Spotify has 50 million people paying for its music. Why is it still unprofitable?

New year, new milestone. Music streaming service Spotify announced proudly on March 2 that it now has 50 million paying subscribers—more than double the latest figure boasted by Apple Music, its closest competitor, and representing a 25% increase over Spotify’s own numbers from six months ago.
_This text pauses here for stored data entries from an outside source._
Relaxed structures: amorphous Mo49Si29Al22

A learned potential made each cell by melting and quenching, and DFT then relaxed it at 0 K.

A cell of the glass, with its volume free (22 Al, 49 Mo and 29 Si atoms), relaxed in r2SCAN:
100
Lattice="11.433 0 0 0 11.433 0 0 0 11.433" pbc="T T T"
Mo 2.613 4.648 0.018
Al 7.225 2.023 0.213
Si 2.215 8.637 0.24
Si 6.442 6.295 0.255
Mo 4.863 2.952 0.384
Mo 2.588 1.245 0.469
Mo 7.206 10.655 0.9
Si 5.121 0.546 1.035
Al 10.086 5.782 0.961
Al 11.347 1.235 1.099
Mo 8.288 7.826 1.401
Si 5.809 8.39 1.438
Al 0.616 3.836 1.576
Mo 7.498 4.592 1.574
Mo 1.475 6.548 1.667
Mo 9.996 10.338 1.86
Si 3.077 3.347 2.028
Mo 1.097 9.809 2.001
Al 8.798 1.304 2.234
Mo 4.467 5.455 2.263
Si 9.707 3.713 2.486
Mo 3.549 8.061 2.531
Si 5.88 2.973 2.625
Al 10.614 7.818 2.618
Si 1.51 0.83 2.821
Mo 5.193 10.284 2.967
Mo 3.998 1.306 3.058
Si 7.827 9.692 3.116
Mo 8.796 5.912 3.477
Mo 0.017 5.406 3.625
Al 6.691 0.676 3.805
Si 6.353 5.03 3.783
Mo 6.402 7.585 3.834
Mo 10.903 1.985 3.946
Si 1.43 7.832 3.936
Si 2.736 10.472 3.95
Al 2.44 4.311 4.134
Mo 7.851 2.94 4.2
Al 11.41 10.184 4.274
Mo 9.094 0.035 4.678
Mo 4.953 3.179 4.986
Si 9.703 4.193 5.039
Mo 2.399 1.515 5.103
Mo 4.344 6.006 5.072
Mo 4.177 8.726 5.067
Al 8.66 7.654 5.35
Mo 6.957 9.742 5.425
Al 4.748 11.397 5.446
Mo 0.489 3.321 5.819
Mo 1.599 6.166 5.904
Mo 7.324 5.323 5.969
Al 11.342 0.556 6.196
Al 9.288 2.072 6.349
Mo 0.699 8.65 6.374
Si 9.612 9.701 6.355
Si 6.763 2.84 6.572
Al 3 3.787 6.647
Mo 2.437 10.654 6.603
Mo 10.477 5.785 6.653
Al 6.014 7.541 6.696
Al 7.085 0.317 7.039
Si 3.156 7.898 7.077
Al 5.197 4.667 7.415
Mo 4.591 1.614 7.543
Al 1.751 1.636 7.613
Si 8.546 6.83 7.776
Mo 4.935 9.966 7.787
Al 8.464 4.227 8.028
Si 1.03 4.562 7.988
Si 0.742 6.902 8.195
Mo 7.742 9.222 8.23
Si 0.575 10.548 8.239
Mo 10.79 2.809 8.427
Mo 3.07 5.882 8.627
Mo 10.401 8.612 8.579
Al 9.645 11.416 8.565
Si 4.589 7.921 9.048
Mo 6.531 6.196 9.059
Mo 6.186 2.899 9.225
Mo 2.133 8.759 9.206
Si 8.549 2.133 9.385
Mo 2.723 11.317 9.359
Mo 2.933 2.908 9.493
Mo 10.251 5.675 9.473
Mo 7.07 11.378 9.687
Si 0.738 1.433 10.047
Si 4.743 1.04 10.096
Si 4.743 4.753 10.081
Si 8.668 7.313 10.335
Si 0.458 3.979 10.454
Si 7.821 4.531 10.529
Si 1.231 6.371 10.482
Mo 6.505 8.731 10.475
Al 9.083 9.667 10.748
Mo 0.316 10.496 10.766
Mo 4.384 10.046 11.032
Al 9.371 0.616 11.205
Mo 4.114 6.972 11.27
Mo 9.746 3.274 11.425
Mo 11.063 8.02 11.372

A cell of the glass, with its volume free (22 Al, 49 Mo and 29 Si atoms), relaxed in r2SCAN:
100
Lattice="11.4075 0 0 0 11.4075 0 0 0 11.4075" pbc="T T T"
Si 8.592 6.485 0.032
Al 7.177 0.602 0.119
Mo 3.023 1.825 0.153
Mo 8.832 9.339 0.225
Al 1.809 4.718 0.442
Si 1.268 7.241 0.608
Si 0.84 0.693 0.739
Mo 10.716 5.456 0.848
Si 11.342 9.51 0.844
Mo 2.364 10.226 0.845
Si 4.707 11.378 0.971
Mo 6.542 7.64 1.087
Mo 9.804 0.523 1.319
Si 9.882 3.088 1.376
Si 5.707 5.138 1.355
Mo 3.757 6.568 1.464
Mo 5.596 2.254 1.754
Al 3.59 3.86 1.819
Mo 7.988 4.601 1.919
Mo 6.939 10.469 2.143
Mo 0.963 2.839 2.24
Si 7.904 1.709 2.444
Mo 8.848 7.281 2.526
Al 4.311 9.402 2.545
Al 2.743 0.774 2.569
Si 9.424 9.82 2.59
Si 11.31 6.945 2.805
Mo 1.758 8.614 2.948
Mo 0.334 11.054 3.094
Mo 1.792 5.281 3.193
Mo 5.852 7.64 3.589
Al 10.39 1.893 3.681
Mo 10.099 4.586 3.678
Mo 5.226 4.756 3.816
Al 3.288 2.865 4.034
Si 3.51 6.875 4.001
Mo 5.992 1.695 4.157
Si 7.685 3.636 4.282
Mo 8.61 0.138 4.415
Al 8.023 8.823 4.389
Mo 10.687 8.998 4.495
Al 6.004 10.383 4.588
Mo 7.518 6.18 4.711
Al 3.743 0.108 4.922
Mo 1.409 1.312 4.932
Si 0.776 3.631 4.862
Si 10.079 6.667 4.906
Al 1.305 7.363 5.335
Al 1.582 10.041 5.377
Mo 3.977 8.893 5.534
Si 10.806 0.042 5.692
Mo 3.146 4.781 5.815
Al 5.181 6.518 5.949
Mo 10.104 2.528 6.137
Si 7 1.521 6.328
Al 9.001 4.864 6.324
Si 9.09 9.823 6.283
Mo 4.313 2.402 6.388
Mo 0.103 5.28 6.532
Mo 6.469 4.028 6.593
Mo 6.705 8.883 6.752
Si 2.561 0.733 7.101
Mo 9.447 7.602 7.085
Mo 5.247 11.233 7.091
Si 7.241 6.464 7.339
Al 3.153 7.249 7.37
Mo 1.45 2.877 7.548
Mo 11.262 9.777 7.626
Mo 8.574 0.259 7.658
Al 2.769 9.837 7.8
Si 8.293 2.845 8.005
Si 2.064 5.21 7.976
Al 11.126 1.029 8.068
Al 0.528 7.295 8.103
Al 4.43 4.431 8.185
Si 10.531 3.604 8.344
Mo 4.974 8.567 8.644
Si 4.039 1.824 8.911
Si 9.1 9.511 8.909
Al 9.445 5.961 8.956
Si 6.788 10.558 8.982
Mo 6.903 4.84 9.216
Mo 6.499 1.827 9.336
Mo 7.402 7.756 9.523
Mo 1.852 0.568 9.556
Mo 0.38 5.137 9.738
Si 2.305 3.405 9.776
Mo 4.382 10.867 9.922
Mo 2.82 6.559 9.957
Mo 1.649 8.894 9.955
Al 9.144 1.327 10.079
Mo 10.968 10.9 10.163
Mo 10.606 7.89 10.327
Mo 8.965 3.929 10.382
Si 5.332 6.499 10.44
Mo 0.086 2.599 10.726
Mo 4.501 4.109 10.756
Si 6.293 9.63 11.138
Al 4.057 8.56 11.228
Si 6.806 3.36 11.358

A cell of the glass, with its volume free (22 Al, 49 Mo and 29 Si atoms), relaxed in r2SCAN:
100
Lattice="11.419 0 0 0 11.419 0 0 0 11.419" pbc="T T T"
Si 0.366 1.121 0.081
Si 3.551 7.87 0.167
Mo 5.174 0.543 0.496
Mo 8.884 5.857 0.476
Al 6.17 9.47 0.544
Si 7.643 0.538 0.725
Si 6.566 6.962 0.781
Al 1.793 4.166 0.949
Mo 8.093 3.068 1.064
Si 11.03 5.446 1.304
Mo 10.787 8.045 1.301
Si 3.188 1.631 1.541
Al 4.463 5.377 1.517
Mo 3.574 10.087 1.625
Mo 9.864 1.055 1.789
Si 9.31 10.069 1.765
Si 0.479 10.404 1.872
Al 5.596 2.887 2.172
Al 1.909 8.183 2.156
Mo 0.88 1.777 2.447
Mo 7.197 5.283 2.555
Mo 4.905 7.868 2.601
Mo 7.755 8.352 2.565
Al 6.163 10.79 2.788
Mo 9.843 3.902 2.882
Mo 3.078 3.643 3.142
Mo 0.849 6.079 3.186
Al 9.654 6.622 3.199
Si 3.2 6.286 3.492
Mo 3.99 0.583 3.671
Si 8.41 1.796 3.713
Si 0.644 3.809 4.007
Mo 5.241 4.937 4.111
Al 11.372 8.547 4.081
Mo 8.547 10.705 4.13
Si 3.601 9.299 4.174
Si 10.821 0.68 4.278
Mo 1.613 10.782 4.252
Si 6.575 7.144 4.524
Al 1.926 1.904 4.826
Si 4.71 2.574 4.889
Al 8.373 5.419 4.984
Mo 6.04 9.52 5.118
Mo 6.523 0.744 5.32
Al 7.179 3.232 5.269
Mo 8.813 8.241 5.306
Si 1.67 6.87 5.369
Mo 10.057 3.082 5.642
Mo 4.18 7.23 5.59
Mo 10.907 5.514 5.66
Al 3.188 4.591 5.76
Si 4.03 10.849 6
Si 9.2 0.847 6.094
Mo 10.524 10.119 6.076
Si 5.953 5.172 6.38
Mo 1.975 9.174 6.353
Mo 0.47 0.801 6.793
Mo 3.252 1.612 6.942
Al 7.835 10.289 6.931
Al 1.077 3.458 6.962
Si 9.215 6.714 7.161
Mo 6.804 7.299 7.189
Al 11.393 7.736 7.159
Si 5.549 2.37 7.371
Mo 8.373 4.479 7.404
Al 4.646 8.881 7.556
Mo 1.867 5.915 7.74
Mo 7.892 1.924 7.881
Si 4.356 6.257 7.981
Mo 5.596 11.333 7.988
Mo 2.752 10.685 8.31
Al 9.841 0.127 8.441
Mo 10.392 2.946 8.361
Mo 3.475 3.694 8.384
Mo 9.365 8.838 8.488
Si 0.35 10.036 8.588
Mo 6.037 4.518 8.738
Mo 10.669 5.638 8.904
Si 6.836 9.004 9.004
Al 2.519 8.053 9.083
Mo 1.22 1.597 9.219
Si 4.037 1.302 9.4
Al 8.007 6.503 9.443
Si 1.232 4.171 9.598
Mo 7.586 11.066 9.796
Si 8.613 4.069 10.008
Mo 5.481 7.342 9.974
Mo 4.426 9.854 10.141
Al 6.532 2.148 10.193
Si 10.805 7.925 10.227
Al 3.532 5.581 10.304
Al 9.311 1.547 10.501
Mo 10.394 10.43 10.917
Si 2.643 0.168 10.953
Mo 1.141 6.47 11.064
Mo 1.489 9.387 11.112
Mo 4.177 3.218 11.19
Mo 6.287 4.621 11.248
Mo 8.458 8.507 11.225
Mo 10.832 3.517 11.263

A cell of the glass, with its volume free (22 Al, 49 Mo and 29 Si atoms), relaxed in r2SCAN:
100
Lattice="11.4262 0 0 0 11.4262 0 0 0 11.4262" pbc="T T T"
Si 5.542 9.743 0.414
Mo 5.356 3.303 0.471
Mo 4.043 7.744 0.512
Mo 7.036 7.713 0.507
Mo 1.431 9.235 0.821
Mo 6.387 0.623 0.882
Al 8.015 2.515 1.029
Al 10.677 4.704 1.202
Mo 2.599 3.604 1.322
Mo 1.767 6.245 1.426
Si 9.26 7.051 1.392
Al 10.571 1.915 1.453
Mo 7.879 4.974 1.564
Si 10.67 10.691 1.647
Al 7.963 9.913 1.66
Mo 1.586 0.953 1.767
Mo 3.696 10.403 1.896
Al 4.206 1.594 2.03
Mo 5.086 5.741 2.366
Mo 11.139 8.142 2.666
Si 5.377 8.378 2.687
Mo 2.855 8.001 2.998
Al 8.539 0.712 3.098
Al 7.412 6.997 3.204
Si 1.1 10.157 3.174
Al 5.805 0.041 3.347
Mo 6.675 2.608 3.33
Al 9.297 3.314 3.403
Si 2.89 5.142 3.448
Mo 0.562 3.958 3.502
Mo 10.018 5.83 3.528
Al 2.58 2.468 3.839
Mo 0.069 1.246 3.858
Mo 9.922 10.093 3.957
Si 1.01 6.549 4.204
Mo 2.902 11.337 4.219
Si 4.822 3.894 4.396
Si 7.441 9.288 4.505
Mo 7.21 4.766 4.585
Mo 4.563 6.621 4.83
Mo 5.013 9.63 4.898
Mo 8.929 7.417 5.288
Mo 2.292 8.862 5.34
Mo 4.56 1.454 5.449
Mo 7.22 0.242 5.563
Si 0.431 10.661 5.561
Si 11.206 3.044 5.747
Si 8.067 2.557 5.766
Mo 2.685 4.191 5.771
Si 9.213 4.911 5.973
Al 11.221 8.097 6.041
Mo 10.032 0.909 6.192
Al 1.763 1.469 6.181
Si 9.084 9.933 6.199
Mo 0.117 5.356 6.273
Si 6.76 6.481 6.474
Al 2.44 6.705 6.726
Si 3.343 10.843 6.684
Mo 5.15 4.486 6.852
Si 4.432 8.53 7.047
Mo 7.078 8.903 7.228
Si 6.197 2.082 7.343
Al 3.612 2.561 7.742
Mo 1.469 9.294 7.685
Mo 9.218 6.768 7.763
Mo 5.526 11.074 7.767
Mo 7.741 4.025 7.881
Al 8.24 11.408 8.013
Al 11.417 0.035 8.159
Si 9.533 2.283 8.196
Mo 0.716 2.606 8.382
Mo 9.943 9.202 8.392
Si 10.487 4.624 8.504
Mo 2.316 4.86 8.548
Al 4.315 6.399 8.563
Al 0.32 6.935 8.558
Mo 2.497 0.508 8.816
Mo 6.8 6.274 9.019
Si 3.389 9.718 9.204
Mo 5.258 3.999 9.445
Mo 5.41 8.477 9.525
Si 8.108 8.222 9.656
Al 7.251 1.883 9.808
Si 0.519 9.321 9.944
Al 4.833 0.836 10.095
Mo 2.36 7.488 10.097
Mo 7.143 10.439 10.133
Al 3.038 2.799 10.26
Mo 9.342 6.037 10.391
Mo 0.795 4.897 10.516
Mo 9.83 3.123 10.554
Si 7.561 4.306 10.579
Mo 0.122 0.187 10.825
Si 3.391 5.265 10.981
Al 9 0.424 11.194
Si 0.82 2.516 11.194
Si 2.593 11.221 11.175
Si 5.731 5.797 11.293
Si 0.057 7.189 11.325
Mo 9.825 9.042 11.383

A cell of the glass, with its volume free (22 Al, 49 Mo and 29 Si atoms), relaxed in r2SCAN:
100
Lattice="11.4109 0 0 0 11.4109 0 0 0 11.4109" pbc="T T T"
Mo 3.62 9.657 0.167
Mo 3.411 0.863 0.434
Mo 0.665 8.453 0.635
Si 10.215 10.312 0.649
Al 10.109 6.031 0.688
Si 5.347 2.27 0.91
Mo 3.264 3.748 0.949
Mo 7.788 1.699 1.256
Si 5.401 5.739 1.347
Mo 6.408 8.428 1.292
Mo 3.422 7.219 1.419
Al 5.698 11.085 1.525
Mo 1.212 1.494 1.739
Al 1.117 6.094 1.81
Mo 9.342 8.284 1.78
Si 10.073 1.059 1.984
Mo 10.225 3.611 2.225
Mo 7.818 5.709 2.234
Mo 2.265 10.273 2.353
Si 1.308 3.762 2.498
Al 8.24 10.555 2.635
Si 4.486 9.064 2.673
Mo 5.696 3.741 2.797
Mo 11.228 10.575 2.91
Al 3.586 1.762 3.006
Si 0.15 8.122 3.085
Si 7.991 3.302 3.211
Mo 3.229 5.131 3.243
Si 9.973 6.213 3.368
Al 6.428 1.247 3.642
Mo 5.201 6.81 3.81
Al 7.685 7.852 3.767
Si 2.678 7.498 3.872
Si 0.046 2.187 3.955
Mo 9.064 1.289 4.186
Mo 6.168 9.999 4.295
Si 3.754 10.478 4.431
Mo 0.431 5.028 4.513
Si 7.016 5.287 4.492
Mo 1.783 0.569 4.744
Mo 9.728 9.155 4.869
Al 9.653 3.736 5.006
Si 4.823 4.215 4.984
Mo 1.389 9.274 4.953
Si 10.758 0.018 5.316
Al 2.358 3.232 5.251
Mo 4.509 1.312 5.532
Si 11.237 7.291 5.548
Mo 8.946 6.166 5.735
Mo 7.107 3.213 5.776
Al 3.035 5.777 5.892
Mo 4.046 8.231 5.987
Al 7.22 0.499 6.054
Mo 7.383 8.683 6.324
Mo 0.018 2.452 6.469
Mo 5.873 6.025 6.561
Si 2.797 10.553 6.73
Al 5.301 10.362 6.778
Mo 4.391 3.607 7.246
Al 11.064 5.331 7.166
Si 9.174 10.185 7.175
Al 1.579 7.734 7.311
Mo 0.348 10.48 7.268
Mo 2.351 1.666 7.408
Mo 9.334 1.258 7.484
Si 8.882 3.96 7.463
Mo 10.203 7.975 7.831
Si 7.869 6.629 7.937
Si 4.862 1.151 8.023
Al 1.862 4.221 8.112
Mo 5.742 8.077 8.209
Al 6.736 2.833 8.423
Mo 3.543 6.248 8.449
Mo 7.182 10.904 8.625
Si 0.23 0.935 8.822
Mo 3.536 9.113 8.784
Si 5.733 5.173 8.996
Mo 10.793 3.37 9.127
Mo 2.943 0.099 9.311
Al 0.836 9.098 9.417
Mo 9.326 5.506 9.583
Mo 0.49 6.247 9.645
Mo 9.957 10.551 9.626
Mo 4.147 3.118 9.71
Mo 7.853 8.349 9.784
Al 8.31 1.557 9.988
Si 5.736 9.639 10.311
Mo 5.791 0.859 10.356
Al 1.737 2.288 10.379
Si 10.192 7.981 10.43
Si 2.657 5.151 10.53
Si 2.543 7.564 10.491
Al 5.079 7.138 10.644
Mo 10.575 1.535 11.067
Mo 6.568 4.101 11.115
Si 7.597 6.448 11.324
Al 1.12 11.014 11.286
Si 9.06 3.684 11.383
Mo 0.356 4.226 11.387
Al 7.825 10.598 11.375

A cell of the glass, with its volume free (22 Al, 49 Mo and 29 Si atoms), relaxed in r2SCAN:
100
Lattice="11.3886 0 0 0 11.3886 0 0 0 11.3886" pbc="T T T"
Si 8.518 5.867 0.116
Mo 4.496 2.153 0.225
Al 3.945 4.697 0.334
Al 11.113 2.087 0.585
Si 9.952 10.091 0.666
Mo 6.419 4.782 0.816
Si 3.58 7.13 0.822
Si 2.687 10.318 0.947
Al 6.022 0.009 1.022
Si 6.268 7.304 1.004
Mo 1.367 8.112 1.011
Mo 8.65 0.907 1.173
Mo 8.835 3.606 1.429
Mo 7.693 9.304 1.4
Al 2.118 2.558 1.708
Mo 1.849 5.271 1.674
Mo 0.482 11.217 1.831
Al 10.595 6.006 1.907
Mo 4.612 9.192 1.968
Al 6.323 2.188 2.343
Mo 3.831 0.668 2.465
Mo 8.104 6.775 2.544
Mo 10.551 8.669 2.686
Mo 4.369 3.778 2.83
Si 0.089 3.884 2.758
Mo 4.963 6.389 2.911
Si 9.316 10.9 3.008
Si 1.167 7.152 3.226
Si 6.81 4.654 3.315
Mo 2.106 9.519 3.32
Mo 10.924 1.626 3.518
Si 8.507 1.844 3.555
Si 6.347 8.519 3.649
Mo 6.756 11.228 3.692
Mo 9.224 4.341 3.881
Si 1.842 0.585 4.017
Si 2.789 5.629 4.021
Mo 2.241 3.146 4.346
Si 4.673 1.852 4.501
Mo 8.692 8.999 4.476
Si 11.231 10.431 4.491
Al 9.971 6.704 4.599
Al 4.414 10.435 4.641
Mo 4.092 7.738 5.02
Mo 6.949 2.809 5.137
Al 4.934 4.951 5.186
Al 0.102 4.413 5.338
Mo 7.181 6.568 5.27
Mo 0.766 8.072 5.423
Mo 8.985 0.088 5.547
Al 9.692 2.592 5.805
Mo 2.085 10.102 5.931
Mo 0.524 1.084 6.144
Al 6.636 9.373 6.092
Si 6.469 0.529 6.367
Mo 2.352 5.743 6.52
Si 3.04 0.913 6.588
Mo 9.051 5.036 6.692
Mo 4.415 2.945 6.823
Si 1.792 3.16 6.825
Si 11.138 6.449 6.921
Mo 9.141 8.138 6.942
Si 6.573 4.405 7.144
Al 11.029 10.086 7.115
Mo 4.812 6.069 7.569
Al 3.167 8.33 7.578
Mo 7.792 2.281 7.661
Mo 4.669 10.693 7.731
Si 9.957 0.998 7.825
Si 7.445 6.537 8.002
Mo 8.157 10.632 8.19
Mo 5.772 8.38 8.396
Si 9.917 3.623 8.493
Si 3.148 4.298 8.486
Mo 0.662 4.777 8.53
Mo 1.966 10.917 8.535
Mo 0.73 7.905 8.66
Al 0.584 2.009 8.92
Al 3.467 1.779 9.007
Mo 6.159 1.063 9.163
Mo 9.758 6.344 9.171
Si 10.031 9.159 9.233
Mo 5.347 3.644 9.483
Al 2.907 6.506 9.472
Mo 7.801 4.372 9.596
Al 7.864 8.384 9.948
Mo 10.476 0.108 10.124
Al 5.625 6.328 10.121
Al 9.092 2.173 10.27
Mo 3.36 8.893 10.369
Al 4.241 11.214 10.379
Mo 1.922 3.625 10.608
Al 0.814 9.752 10.581
Si 7.851 10.966 10.588
Si 0.758 6.262 10.779
Si 5.755 9.16 10.903
Mo 1.898 0.912 10.958
Mo 10.563 4.452 10.996
Si 6.921 2.463 11.303
Mo 10.047 7.719 11.367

Business booms for the nine-year-old company. Spotify hit 20 million paying subscribers in June 2015, 30 million in March 2016, and 40 million in September 2016. This week’s 50 million figure indicates a slight slowdown in growth—but an impressive, continuous increase nonetheless, and one that bucks industry skepticism that the streaming market may have reached saturation. By personalizing users’ experience with features like its signature Discover Weekly playlist, Spotify has managed to build up a loyal base of paying subscribers around the globe, sparking the copycat envy of rival companies to boot. The company’s private valuation stands at a cool $8.5 billion.

So why’s it still unprofitable?

Spotify’s most recent filings show that while it had record revenues of $2.18 billion in 2015, it also had a loss of $194 million. Two main reasons stand behind the company losing so much money: It pays out a lot, and charges little.

As an on-demand music buffet, Spotify must regularly pay to license its library of 30 million songs from the labels and artists who own them—which gets expensive fast, causing a staggering 80% of the company’s cash flow to go straight back out as copyright payments. Revenue from users isn’t keeping up. The service’s premium subscription tier ($9.99 a month for users in the US and roughly equivalent around the world) does draw in more money than its free, advertisement-supported tier—but paying subscribers only make up 30% of Spotify’s overall user base; the majority of people are still listening for free.

Netting 50 million paying subscribers is an impressive feat. It suggests Spotify still has room to grow, and bodes well for its eventual, long-delayed IPO—now expected in 2017 or 2018. But the number alone doesn’t say anything about the sustainability of the streaming company’s still-shaky business model.